Chapter 4 - Classification Flashcards
LDA – Linear discriminant analysis
Linear decision boundary for classification problems. Use conditional probability and Bayes theorem. Look at probability distribution functions for the feature, condition on one of the classes. Assumption made is that the width (variance) is the same. The assumption causes the linear decision boundary.
QDA – Quadratic discriminant analysis
Quadratic decision boundary for classification problems. The assumption is that the variance may not be the same for the classes.
If the Bayes decision boundary is linear, do we expect LDA or QDA to perform better on the training set? On the test set?
QDA will perform better on the training set because it has more flexibility in the model. There is a risk of overfitting with QDA, since the data is linear and the non-linearities QDA might have captured is likely caused by noise. Therefore, LDA is expected to perform better on the test set.

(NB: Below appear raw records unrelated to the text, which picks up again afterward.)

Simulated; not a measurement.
{"formula": "V2Cr13", "space_group": "P-1", "property": "relaxed structure and formation energy", "method": {"name": "r²SCAN", "program": "dft", "known_error": "On magnetic metals in our tests, it missed measured formation enthalpies by 0.08 eV per atom and volumes by 2% on average. Its competing phases and elements may have used any of our builds. Put on one zero, their energies agreed within 0.13 meV per atom in nine of ten, but about one magnetic run in fifty ended in another state."}, "notes": ["A learned potential took the relaxation's first steps, and DFT finished it. No distortion of lower symmetry was looked for, except any that an order of spins or orbitals brings, so the crystal may be unstable against one.", "The hull is built from a list of measured and predicted phases of these elements, in the same method. Most of those were relaxed by a learned potential and then loosely by DFT, which in a few left the potential's cell as it was.", "In our tests the cohesive energies of 22 transition metals missed by 0.4 eV per atom on average, and a compound carries its elements' errors in proportion.", "The states at the Fermi level are averaged over about 0.1 eV.", "A label such as Cr1 counts that element's sites, in the structure's order.", "The formation energy is relative to bcc V and antiferromagnetic bcc Cr.", "r²SCAN puts the magnetic metals Cr, Fe and Co too low in energy beside many of their compounds, so one that has been made can seem unstable, most of all where that element is among its competing phases. In our tests, the formation energies of CoSb, Co₂P, Zr₂Co, HfCo₂, FeGe, FeSi and Cr₃Si lay about 0.1 to 0.2 eV per atom above measured ones, but those of Pt's alloys with Cr or Fe (CrPt₃, FePt, FePt₃ and Fe₃Pt) lay about as far below.", "r²SCAN can give a metal moments that are too large, or that the real one lacks, and can choose the wrong order."], "values": {"formation_energy_eV_per_atom": 0.014, "energy_above_hull_meV_per_atom": 14, "cohesive_energy_eV_per_atom": 3.63, "band_gap_eV": 0.0, "states_at_fermi_level_per_eV_per_atom": 0.51, "unenhanced_sommerfeld_coefficient_mJ_per_K2_per_mol_of_atoms": 1.19, "density_g_per_cm3": 6.65, "volume_Å3_per_atom": 12.94, "magnetic_order": "antiferromagnetic", "kind_of_order_is_decided_in_this_method": true, "net_moment_μB_per_formula_unit": 0.0, "dimensions_of_bonding": 3, "is_polar": false, "nearest_neighbours_Å": {"Cr–Cr": 2.55, "V–Cr": 2.55}, "neighbours": {"V": "13 Cr (8 at 2.55 to 2.58 and 5 at 2.96 to 2.97 Å) and 1 V at 2.93 Å", "Cr1": "12 Cr (8 at 2.56 and 4 at 2.95 Å) and 2 V at 2.96 Å", "Cr2 and Cr3": "12 Cr (6 at 2.55 to 2.57 and 6 at 2.95 to 2.97 Å) and 2 V at 2.56 to 2.58 Å", "Cr4": "13 Cr (8 at 2.55 to 2.57 and 5 at 2.95 to 2.96 Å) and 1 V at 2.97 Å", "Cr5": "3 V (2 at 2.55 and 1 at 2.97 Å) and 11 Cr (6 at 2.56 to 2.58 and 5 at 2.95 to 2.97 Å)", "Cr6": "11 Cr (7 at 2.55 to 2.57 and 4 at 2.95 to 2.96 Å) and 3 V (1 at 2.56 and 2 at 2.97 Å)", "Cr7": "13 Cr (7 at 2.55 to 2.57 and 6 at 2.95 to 2.96 Å) and 1 V at 2.58 Å"}, "lowest_mixture_of_other_formulas": [{"formula": "Cr", "share_of_atoms": 0.867}, {"formula": "V", "share_of_atoms": 0.133}], "energy_above_that_mixture_meV_per_atom": 14}, "structure": {"cell": {"a": 4.901, "b": 6.604, "c": 6.619, "alpha": 66.63, "beta": 82.38, "gamma": 82.14}, "sites": [["V", "2i", 0.1321, 0.8014, 0.4674], ["Cr", "1a", 0, 0, 0], ["Cr", "2i", 0.0656, 0.3991, 0.7337], ["Cr", "2i", 0.2026, 0.2008, 0.1985], ["Cr", "2i", 0.2658, 0.5992, 0.935], ["Cr", "2i", 0.3318, -0.0004, 0.667], ["Cr", "2i", 0.4016, 0.4, 0.3999], ["Cr", "2i", 0.4684, 0.8, 0.1329]], "relaxed_in": "r²SCAN", "before_relaxation": {"source": "a calculated one from the Open Quantum Materials Database", "space_group": "P-1", "cell": {"a": 4.72, "b": 6.362, "c": 6.366, "alpha": 66.4, "beta": 82.21, "gamma": 82.32}, "sites": [["V", "2i", 0.1332, 0.7998, 0.4667], ["Cr", "1a", 0, 0, 0], ["Cr", "2i", 0.0652, 0.3996, 0.736], ["Cr", "2i", 0.2041, 0.2016, 0.1964], ["Cr", "2i", 0.2656, 0.5992, 0.9338], ["Cr", "2i", 0.3348, 0, 0.669], ["Cr", "2i", 0.399, 0.4013, 0.3987], ["Cr", "2i", 0.4696, 0.7998, 0.1318]]}}, "notes_on_the_results": {"notes": ["Another structure of this formula, one from OQMD in space group P-1 too, with much the same sites but 10% smaller in volume, lies 168 meV per atom above the crystal."]}, "run_times": {"relaxation_and_ground_state": ["The learned potential PET-OMat, first guess at the structure, which DFT may not use (15 atoms): 9 s on 4 vCPUs (AMD EPYC).", "r²SCAN single point, 37 runs: from 12 s (15 atoms, 252 k-points, light settings) to 96 s (30 atoms, 256 k-points, spin-polarised) on 16 vCPUs (AMD EPYC), summing to 27 min.", "r²SCAN relaxation, 5 runs: from 33 s (15 atoms, 240 k-points, 5 steps) to 90 s (30 atoms, 120 k-points, spin-polarised, 8 steps) on 16 vCPUs (AMD EPYC), summing to 4.8 min.", "r²SCAN single point, 3 runs (15 atoms, spin-polarised): from 1.9 min (60 k-points) to 6.0 min (240 k-points, light settings) on 16 vCPUs (AMD EPYC), summing to 13 min.", "r²SCAN single point with band energies, 2 runs (30 atoms, 256 k-points, bands at 152 k-points, spin-polarised): 2.6 min each on 16 vCPUs (AMD EPYC).", "Together these used 13 vCPU-hours."]}}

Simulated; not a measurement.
{"formula": "C22H26Br2N2O2", "space_group": "P-1", "property": "orbital make-up of the electronic states", "method": {"name": "r²SCAN+rVV10, with Löwdin's projections of the states", "program": "our DFT code", "known_error": "In our tests on 61 crystals, our DFT code and VASP agreed within 0.05 eV on a centre and 1 point on a share nine times in ten, but another choice of orbitals often changes a share by 10 to 60% of itself, and typically moves a centre by 0.1 eV, or by 0.3 for an early metal's d and 0.7 for a metal's p."}, "notes": ["Our DFT code projects the states on free atoms' orbitals, made orthogonal by Löwdin's method, and our own script averages over energy, so counts and shares are approximate.", "A shell's centre is the mean energy of the middle 80% of its filled states, over all its element's atoms, and its marks are the means around their 10% and 90% points. Its count includes its share of the bonds, so a formally empty shell has one too.", "What a shell has below the lowest energy that is counted, as in the 2s bands of N, O and F, is left out, so its count can be short.", "Energies are from the valence-band top, and states are counted down to −12 eV. A shell may have gaps between its marks, so its centre is a mean and needn't be a level. Weight in a distant band can pull a mark far out, and the centre too.", "The shares of the highest filled and the lowest empty state are means over any states that are degenerate with them. Those within 0.3 eV can differ, since a flatter band nearby can outweigh that state.", "The rest of the states lies in shells that aren't named, such as most elements' outer s, or in no orbital, as between the atoms.", "These states are calculated without spin–orbit coupling, which would split Br 4p.", "The remaining notes are on the crystal's structure and ground state.", "In a crystal of molecules, the gap in r²SCAN+rVV10 was typically 35 to 45% narrower than by G₀W₀ in our tests."], "structure": {"cell": {"a": 7.958, "b": 8.223, "c": 9.282, "alpha": 66.04, "beta": 66.67, "gamma": 88.84}, "sites": [["C", "2i", 0.0194, 0.306, 0.4415], ["C", "2i", 0.0389, 0.1467, 0.5645], ["C", "2i", 0.1208, 0.9639, 0.2761], ["C", "2i", 0.1728, 0.4089, 0.2892], ["C", "2i", 0.2145, 0.0909, 0.5293], ["C", "2i", 0.2702, 0.2092, 1.0013], ["C", "2i", 0.302, 0.1443, 0.8614], ["C", "2i", 0.3466, 0.3569, 0.2556], ["C", "2i", 0.3671, 0.1972, 0.3738], ["C", "2i", 0.4173, 0.4424, 0.5852], ["C", "2i", 0.4638, 0.265, 0.6895], ["H", "2i", 0.1161, 0.6539, 0.5335], ["H", "2i", 0.1088, 0.8852, 0.7466], ["H", "2i", 0.175, 0.1395, 0.8426], ["H", "2i", 0.2563, 0.9225, 0.2608], ["H", "2i", 0.2527, 0.3509, 0.9542], ["H", "2i", 0.302, 0.4134, 0.558], ["H", "2i", 0.3288, 0.0054, 0.9091], ["H", "2i", 0.393, 0.1984, 0.0293], ["H", "2i", 0.3683, 0.52, 0.6618], ["H", "2i", 0.4202, 0.7051, 0.2843], ["H", "2i", 0.4665, 0.4398, 0.1369], ["H", "2i", 0.5015, 0.1545, 0.3488], ["H", "2i", 0.4863, 0.8083, 0.3911], ["O", "2i", 0.2359, 0.9372, 0.6423], ["N", "2i", 0.1048, 0.1061, 0.1585], ["Br", "2i", 0.1456, 0.6224, 0.1186]], "relaxed_in": "r²SCAN+rVV10", "starting_structure": "a measured one from the Crystallography Open Database"}, "values": {"filled_shells": {"C 2p": {"electrons_per_atom": 2.8, "centre_eV": -4.99, "lower_mark_eV": -9.3, "upper_mark_eV": -1.6}, "H 1s": {"electrons_per_atom": 0.7, "centre_eV": -5.41, "lower_mark_eV": -9.9, "upper_mark_eV": -2.3}, "O 2p": {"electrons_per_atom": 4.6, "centre_eV": -4.78, "lower_mark_eV": -9.1, "upper_mark_eV": -0.9}, "N 2p": {"electrons_per_atom": 3.4, "centre_eV": -3.74, "lower_mark_eV": -8.3, "upper_mark_eV": -1.0}, "Br 4p": {"electrons_per_atom": 5.0, "centre_eV": -2.64, "lower_mark_eV": -5.6, "upper_mark_eV": -1.4}}, "shares_within_0.3_eV_of_the_valence_band_top_percent": {"C 2p": 61, "O 2p": 20, "Br 4p": 14, "N 2p": 3, "the rest": 1}, "shares_within_0.3_eV_of_the_conduction_band_bottom_percent": {"C 2p": 69, "N 2p": 23, "O 2p": 2, "H 1s": 1, "the rest": 4}, "shares_of_the_highest_filled_state_percent": {"C 2p": 61, "O 2p": 21, "Br 4p": 15, "N 2p": 2, "the rest": 1}, "shares_of_the_lowest_empty_state_percent": {"C 2p": 66, "N 2p": 26, "O 2p": 2, "H 1s": 2, "the rest": 4}}, "ground_state": {"method": "r²SCAN+rVV10", "program": "our DFT code", "energy_above_hull_meV_per_atom": 205, "magnetic_order": "none"}, "notes_on_the_results": {"notes": ["The remaining notes are on the crystal's structure and ground state.", "Its volume ends 6% smaller than in the measured structure from which it began. The calculation leaves out thermal and zero-point expansion."]}, "run_times": {"this_property": ["Our DFT code, r²SCAN+rVV10 single point with density of states (54 atoms, 4×4×4 k-mesh, 8×8×8 k-mesh for the density of states): 2.2 min on 16 vCPUs (AMD EPYC)."]}}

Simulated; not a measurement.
{"formula": "Sr2MoO4", "space_group": "Immm", "property": "core-level shift in X-ray photoemission", "of": {"line": "Mo 3d", "reference": "molybdenum, in space group 229"}, "method": {"name": "r²SCAN without a U or spin–orbit coupling, with a core electron lifted to the Fermi level on one atom in a supercell of 42 atoms, and the valence electrons relaxed (ΔSCF). Our own script subtracts the reference crystal's result", "program": "VASP 6.6.1", "known_error": "Our only tests on magnets were ten lines of Fe, Co, Ni, NiO, Co₃Sn₂S₂, CuBi₂O₄ and VN (to which r²SCAN gives moments), of which divalent Cu's lay 1.5 eV below the measured one, and the others from 0.7 below to 0.4 above, while in ionic oxides without moments most lines were about 1 eV too high."}, "notes": ["A positive shift is a higher binding energy than the reference's. The initial-state part is from the level's depth in the ground state, and the screening part is positive where the hole is screened less well than in the reference. Satellites, vibrations and surfaces are left out.", "The level's depth is from the crystal's own cell, and the screening part from two runs of the supercell with the same settings, with the hole and without. There the hole's atom is a species of its own, and the others may have softer PAW files.", "The reference was calculated at its measured structure.", "The remaining notes are on the crystal's structure and ground state.", "r²SCAN+U can choose the wrong magnetic order, or give one to a crystal that really has none.", "With a U, an order of the d orbitals can distort a crystal far more than it really does."], "caution": "Some of these results are doubtful; see the notes after them.", "values": {"binding_energy_shift_eV": null, "counted_from": "the Fermi level", "reference_counted_from": "the Fermi level"}, "structure": {"cell": {"a": 3.89, "b": 4.021, "c": 12.801}, "sites": [["Sr", "4i", 0, 0, 0.352], ["Mo", "2a", 0, 0, 0], ["O", "2b", 0, 0.5, 0.5], ["O", "2d", 0.5, 0, 0.5], ["O", "4i", 0, 0, 0.1632]], "relaxed_in": "r²SCAN+U (U = 2.7 eV on Mo)", "starting_structure": "a calculated one from the Materials Project"}, "ground_state": {"method": "r²SCAN+U", "program": "our DFT code", "energy_above_hull_meV_per_atom": 6, "magnetic_order": "antiferromagnetic", "kind_of_order_is_decided_in_this_method": false}, "notes_on_the_results": {"notes": ["A magnetic oxide or halide that has no gap here may be a false metal, whose orbitals can rearrange throughout the supercell once the hole lowers the symmetry, and so make the hole too cheap. In a cell of 14 atoms a hole's cost differs by 0.42 eV, for that reason or another, so these numbers aren't counted as this crystal's values.", "These are the figures that aren't counted. Mo: 229.25 eV, which is 1.35 higher than in molybdenum: +1.16 from the level's depth in the ground state, and +0.19 from the screening of the hole.", "The spins were started in the crystal's antiferromagnetic order, but without its U. The reference, molybdenum, is calculated with no moments allowed, so any shift includes what the moments themselves do. The calculated moment on Mo, if it is real, would split the line into a multiplet. That is left out, since the level is averaged over both spins, so a spectrum's tallest peak may lie elsewhere. The hole changes its atom's valence moment from 0.9 to 0.5 μB. A real line then has satellites, and this is the energy of its best screened part.", "The remaining notes are on the crystal's structure and ground state.", "The crystal's relaxation began in space group I4/mmm with 7 atoms in the primitive cell, and didn't keep that symmetry.", "The magnetic order is undecided, since the states that were compared may fill their orbitals differently.", "Against the structure on which the magnetic orders were first compared, the lowest one's relaxation strains the crystal by up to 1.7%.", "The crystal comes out as a metal with its U, which suits insulators: a U favours moments, and an order of charges or orbitals that would open a gap can be missed."]}, "run_times": {"this_property": ["VASP, r²SCAN ground state with its core levels, 2 runs: 26 s (1 atom, 24×24×24 k-mesh) and 14 min (14 atoms, 480 k-points, spin-polarised) on 16 vCPUs (AMD EPYC).", "VASP, r²SCAN ΔSCF core-level binding energy from a ground state and a core-hole run, 3 runs: from 4.3 min (27 atoms, 4×4×4 k-mesh) to 18 min (42 atoms, 45 k-points, spin-polarised) on 16 vCPUs, summing to 36 min.", "Together these used 13 vCPU-hours.", "Its runs, timed or not, include those on its reference."]}}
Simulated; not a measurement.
{"formula": "MgMnAu4", "space_group": "P4/mmm", "property": "relaxed structure and formation energy", "method": {"name": "r²SCAN", "program": "dft", "known_error": "On magnetic metals in our tests, it missed measured formation enthalpies by 0.08 eV per atom and volumes by 2% on average. Its competing phases and elements may have used any of our builds. Put on one zero, their energies agreed within 0.13 meV per atom in nine of ten, but about one magnetic run in fifty ended in another state."}, "notes": ["A learned potential took the relaxation's first steps, and DFT finished it. No distortion of lower symmetry was looked for, except any that an order of spins or orbitals brings, so the crystal may be unstable against one.", "The values with spin–orbit coupling rest on a further run, with no atom moved and the spins started along c. All the others leave it out.", "The hull is built from a list of measured and predicted phases of these elements, in the same method. Most of those were relaxed by a learned potential and then loosely by DFT, which in a few left the potential's cell as it was.", "In our tests the cohesive energies of 22 transition metals missed by 0.4 eV per atom on average, and a compound carries its elements' errors in proportion.", "The states at the Fermi level are averaged over about 0.1 eV.", "A label such as Au1 counts that element's sites, in the structure's order.", "The formation energy is relative to hcp Mg, antiferromagnetic δ-Mn (lower in r²SCAN than its usual form) and fcc Au.", "Our list of phases has no other structure of this formula, so none was compared.", "r²SCAN can give a metal moments that are too large, or that the real one lacks, and can choose the wrong order."], "structure": {"cell": {"a": 3.43, "c": 8.759}, "sites": [["Mg", "1a", 0, 0, 0], ["Mn", "1d", 0.5, 0.5, 0.5], ["Au", "2g", 0, 0, 0.3413], ["Au", "2h", 0.5, 0.5, 0.1633]], "relaxed_in": "r²SCAN", "before_relaxation": {"source": "a calculated one from the Alexandria database", "space_group": "P4/mmm", "cell": {"a": 3.433, "c": 8.937}, "sites": [["Mg", "1a", 0, 0, 0], ["Mn", "1d", 0.5, 0.5, 0.5], ["Au", "2g", 0, 0, 0.3418], ["Au", "2h", 0.5, 0.5, 0.1629]]}}, "values": {"formation_energy_eV_per_atom": -0.382, "energy_above_hull_meV_per_atom": 9, "cohesive_energy_eV_per_atom": 3.49, "band_gap_eV": 0.0, "states_at_fermi_level_per_eV_per_atom": 0.31, "unenhanced_sommerfeld_coefficient_mJ_per_K2_per_mol_of_atoms": 0.73, "density_g_per_cm3": 13.97, "volume_Å3_per_atom": 17.17, "magnetic_order": "antiferromagnetic", "kind_of_order_is_decided_in_this_method": true, "net_moment_μB_per_formula_unit": 0.0, "formation_energy_with_spin_orbit_eV_per_atom": -0.388, "band_gap_with_spin_orbit_eV": 0.0, "states_at_fermi_level_with_spin_orbit_per_eV_per_atom": 0.32, "dimensions_of_bonding": 3, "is_polar": false, "nearest_neighbours_Å": {"Au–Au": 2.78, "Mn–Au": 2.8, "Mg–Au": 2.82}, "neighbours": {"Mg": "10 Au (8 at 2.82 and 2 at 2.99 Å)", "Mn": "10 Au (8 at 2.80 and 2 at 2.95 Å)", "Au1": "5 Au (1 at 2.78 and 4 at 2.88 Å), 4 Mn at 2.80 Å and 1 Mg at 2.99 Å", "Au2": "4 Mg at 2.82 Å, 5 Au (1 at 2.86 and 4 at 2.88 Å) and 1 Mn at 2.95 Å"}, "shortest_distances_of_other_pairs_Å": {"Mg–Mg": 3.43, "Mn–Mn": 3.43}, "lowest_mixture_of_other_formulas": [{"formula": "MgAu3", "space_group": "Cmcm", "share_of_atoms": 0.444, "formation_energy_eV_per_atom": -0.408, "structure_is_from": "the Materials Project"}, {"formula": "Mn2Au3", "space_group": "I4/mmm", "share_of_atoms": 0.417, "formation_energy_eV_per_atom": -0.326, "structure_is_from": "Alexandria"}, {"formula": "Mg2Au3", "space_group": "I4/mmm", "share_of_atoms": 0.139, "formation_energy_eV_per_atom": -0.533, "structure_is_from": "Alexandria"}], "energy_above_that_mixture_meV_per_atom": 9}, "run_times": {"relaxation_and_ground_state": ["The learned potential PET-OMat, first guess at the structure, which DFT may not use (6 atoms): 12 s on 4 vCPUs (AMD EPYC).", "r²SCAN single point, 9 runs (spin-polarised): from 7 s (6 atoms, 100 k-points) to 30 s (12 atoms, 192 k-points, light settings) on 4 vCPUs, summing to 2.4 min.", "r²SCAN single point, 3 runs (spin-polarised): from 10 s (12 atoms, 256 k-points, light settings) to 27 s (24 atoms, 128 k-points, light settings) on 16 vCPUs (AMD EPYC), summing to 50 s.", "r²SCAN relaxation, 3 runs (spin-polarised): from 9 s (6 atoms, 384 k-points, 5 steps) to 23 s (12 atoms, 392 k-points, 4 steps) on 16 vCPUs (AMD EPYC), summing to 48 s.", "r²SCAN relaxation, 2 runs (12 atoms, spin-polarised): 5.3 min (256 k-points, 5 steps) and 8.3 min (392 k-points, 4 steps) on 16 vCPUs (AMD EPYC).", "r²SCAN single point, 2 runs (12 atoms, spin-polarised): 2.2 min (392 k-points) and 2.9 min (400 k-points) on 16 vCPUs (AMD EPYC).", "r²SCAN single point with band energies (12 atoms, 392 k-points, bands at 126 k-points, spin-polarised): 23 s on 16 vCPUs (AMD EPYC).", "r²SCAN single point with density of states (12 atoms, 98 k-points, 784-point k-mesh for the density of states, spin-polarised): 16 s on 16 vCPUs (AMD EPYC).", "r²SCAN+SOC single point with density of states (12 atoms, 98 k-points, 784-point k-mesh for the density of states): 43 s on 16 vCPUs (AMD EPYC).", "Together these used 6.0 vCPU-hours."]}}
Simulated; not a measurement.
{"formula": "KPuO2(NO3)3", "space_group": "C2/c", "property": "relaxed structure and formation energy", "method": {"name": "r²SCAN+U (U = 1 eV on Pu)", "program": "dft", "known_error": "On 18 oxides and halides of Np and Pu in our tests, each left out of the fit of its elements' energies, it missed measured formation enthalpies by 0.04 eV per atom on average, but, partly against estimated enthalpies, it put some halides 0.05 to 0.27 too low."}, "notes": ["The values with spin–orbit coupling rest on a further run, with no atom moved and the spins started along c. All the others leave it out.", "The hull is built from a list of measured and predicted phases of these elements, in the same method. Most of those were relaxed by a learned potential and then loosely by DFT, which in a few left the potential's cell as it was.", "The energies of the metals with a U, and of O₂, F₂ and Cl₂, each have a shift that is fitted to measured formation enthalpies.", "The density takes Pu's mass number as 244.", "A label such as N1 counts that element's sites, in the structure's order.", "The formation energy is relative to bcc K, Pu's fitted energy, N₂ molecules and O₂'s fitted energy.", "Our list of phases has no other structure of this formula, so none was compared.", "The moments on plutonium are the spins alone, without the orbital moment, which opposes the spin and is usually as large or larger. The real moments on plutonium, and their order, may be quite different, or they may vanish.", "Plutonium has no stable isotope, so this crystal is radioactive.", "The formation energy isn't corrected for spin–orbit coupling.", "In our tests on NpO₂ and PuO₂, the gap in r²SCAN+U was 0.9 to 1.4 eV too narrow (against the measured gaps in McCleskey et al., J. Appl. Phys. 113, 013515, 2013).", "r²SCAN+U can choose the wrong magnetic order, or give one to a crystal that really has none."], "caution": "Some of these results are doubtful; see the notes after them.", "values": {"formation_energy_eV_per_atom": -1.227, "energy_above_hull_meV_per_atom": 0, "band_gap_eV": 2.09, "density_g_per_cm3": 3.7, "volume_Å3_per_atom": 14.05, "magnetic_order": "ferromagnetic", "kind_of_order_is_decided_in_this_method": false, "net_moment_μB_per_formula_unit": 2.0, "band_gap_with_spin_orbit_eV": 2.03, "dimensions_of_bonding": 3, "is_polar": false, "nearest_neighbours_Å": {"N–O": 1.21, "Pu–O": 1.73, "K–O": 2.9}, "neighbours": {"K": "14 O at 2.90 to 3.34 Å", "Pu": "8 O (2 at 1.73, 2 at 2.46 and 4 at 2.48 Å, the nearest two 180° apart) [distorted PuO₈ hexagonal bipyramid]", "N1 and N2": "3 O at 1.21 to 1.27 Å", "O1 and O6": "1 N at 1.21 Å and 2 K at 3.02 to 3.15 Å", "O2, O3 and O5": "1 N at 1.27 Å, 1 Pu at 2.46 to 2.48 Å and 1 K at 3.04 to 3.34 Å", "O4": "1 Pu at 1.73 Å and 1 K at 2.90 Å"}, "shortest_distances_of_other_pairs_Å": {"K–N": 3.45}, "lowest_mixture_of_other_formulas": [{"formula": "N2O4", "space_group": "Im-3", "share_of_atoms": 0.375, "formation_energy_eV_per_atom": -0.275, "structure_is_from": "the Materials Project"}, {"formula": "KNO3", "space_group": "Pnma", "share_of_atoms": 0.312, "formation_energy_eV_per_atom": -1.148, "structure_is_from": "the Materials Project"}, {"formula": "PuO2", "space_group": "Fm-3m", "share_of_atoms": 0.188, "formation_energy_eV_per_atom": -3.613, "structure_is_from": "the Materials Project"}, {"formula": "O2", "share_of_atoms": 0.125}], "energy_above_that_mixture_meV_per_atom": -88}, "structure": {"cell": {"a": 13.574, "b": 9.328, "c": 7.929, "beta": 116.43}, "sites": [["K", "4c", 0.25, 0.25, 0], ["Pu", "4e", 0, 0.2419, 0.25], ["N", "4e", 0, 0.5512, 0.25], ["N", "8f", 0.1613, 0.0833, 0.5687], ["O", "4e", 0, 0.6813, 0.25], ["O", "8f", 0.0716, 0.4785, 0.3847], ["O", "8f", 0.0947, 0.0213, 0.4175], ["O", "8f", 0.0963, 0.2424, 0.1623], ["O", "8f", 0.1495, 0.2183, 0.5747], ["O", "8f", 0.2314, 0.0177, 0.6992]], "relaxed_in": "r²SCAN+U (U = 1 eV on Pu)", "before_relaxation": {"source": "a guess, made by putting other elements into another crystal's structure, and relaxing or resizing it with learned potentials", "space_group": "C2/c", "cell": {"a": 13.759, "b": 9.75, "c": 8.117, "beta": 116.27}, "sites": [["K", "4c", 0.25, 0.25, 0], ["Pu", "4e", 0, 0.2378, 0.25], ["N", "4e", 0, 0.5362, 0.25], ["N", "8f", 0.1584, 0.0837, 0.5633], ["O", "4e", 0, 0.6613, 0.25], ["O", "8f", 0.07, 0.466, 0.3833], ["O", "8f", 0.0935, 0.025, 0.4138], ["O", "8f", 0.0939, 0.2388, 0.1591], ["O", "8f", 0.1461, 0.2134, 0.5704], ["O", "8f", 0.2277, 0.02, 0.6914]]}}, "notes_on_the_results": {"notes": ["DFT reaches this structure both by itself and after a learned potential has taken the relaxation's first steps. No distortion of lower symmetry was looked for, except any that an order of spins or orbitals brings, so the crystal may be unstable against one.", "The lowest orders that were compared lie within 1 meV per magnetic atom of each other, so in this method the crystal would order only below about 10 K, if at all, unless other pairs of spins couple more strongly.", "Through its 8 O, Pu shares edges with 3 N. Through its 3 O, each N shares an edge with 1 Pu. That count leaves out K.", "The relaxed crystal is itself among the listed phases, one built by analogy with a form of KUN₃O₁₁.", "The magnetic order is undecided, since the lowest states are too close to rank with confidence.", "Occupations of the f shells' natural orbitals, out of 1 for each spin, with U = 1 eV on Pu: Pu, majority 0.99 × 2, 0.69, 0.37 × 2, 0.15, 0.02 and minority 0.63, 0.27 × 2, 0.14, 0.02 × 2, 0.01. These 5f orbitals are found without spin–orbit coupling, which would mix them, so the real states are combinations of them.", "The electrons with a U may settle in several states, and this is the lowest that a search found in this cell.", "Whether the band gap is direct is left open, since the calculated cell is nearly 3 copies of a smaller one, whose bands it folds together."]}, "run_times": {"relaxation_and_ground_state": ["The learned potential PET-OMat, first guess at the structure, which DFT may not use (32 atoms): 13 s on 4 vCPUs (Intel Xeon).", "r²SCAN+U single point, 20 runs (spin-polarised): from 19 s to 3.5 min (both of those: 32 atoms, 24 k-points) on 16 vCPUs, summing to 32 min.", "r²SCAN+U single point, 3 runs (32 atoms, light settings): from 60 s (12 k-points, spin-polarised) to 1.8 min (24 k-points) on 4 vCPUs (Intel Xeon), summing to 4.4 min.", "r²SCAN+U search for the lowest filling of the orbitals, 3 runs (32 atoms, 9 k-points, spin-polarised, light settings): 55 s to 5.4 min each on 4 vCPUs (Intel Xeon), summing to 11 min.", "r²SCAN+U relaxation, 3 runs (32 atoms, spin-polarised): from 3.9 min (18 k-points, 8 steps) to 5.8 min (24 k-points, 16 steps) on 16 vCPUs (Intel Xeon), summing to 14 min.", "r²SCAN+U single point with band energies, 3 runs (32 atoms, spin-polarised): from 50 s (18 k-points, bands at 14 k-points) to 2.1 min (80 k-points, bands at 65 k-points) on 16 vCPUs (Intel Xeon), summing to 4.8 min.", "r²SCAN+U+SOC single point with band energies (32 atoms, 18 k-points, bands at 14 k-points): 3.6 min on 16 vCPUs (Intel Xeon).", "Together these used 16 vCPU-hours."]}}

If the Bayes decision boundary is non-linear, do we expect LDA or QDA to perform better on the training set? On the test set?
QDA will likely perform better on the training set since the data is non-linear and the model is more flexible. Depending on the degree of non-linearity the difference between LDA and QDA will differ. The more non-linear it is, the less the difference. But chances are that QDA will perform better.
In general, as the sample size n increases, do we expect the test prediction accuracy of QDA relative to LDA to improve, decline, or be unchanged? Why?
The larger data set, the better the test prediction accuracy of QDA compared to LDA because more parameters require more data to train with. The risk of overfitting will decrease for QDA as the data set grows.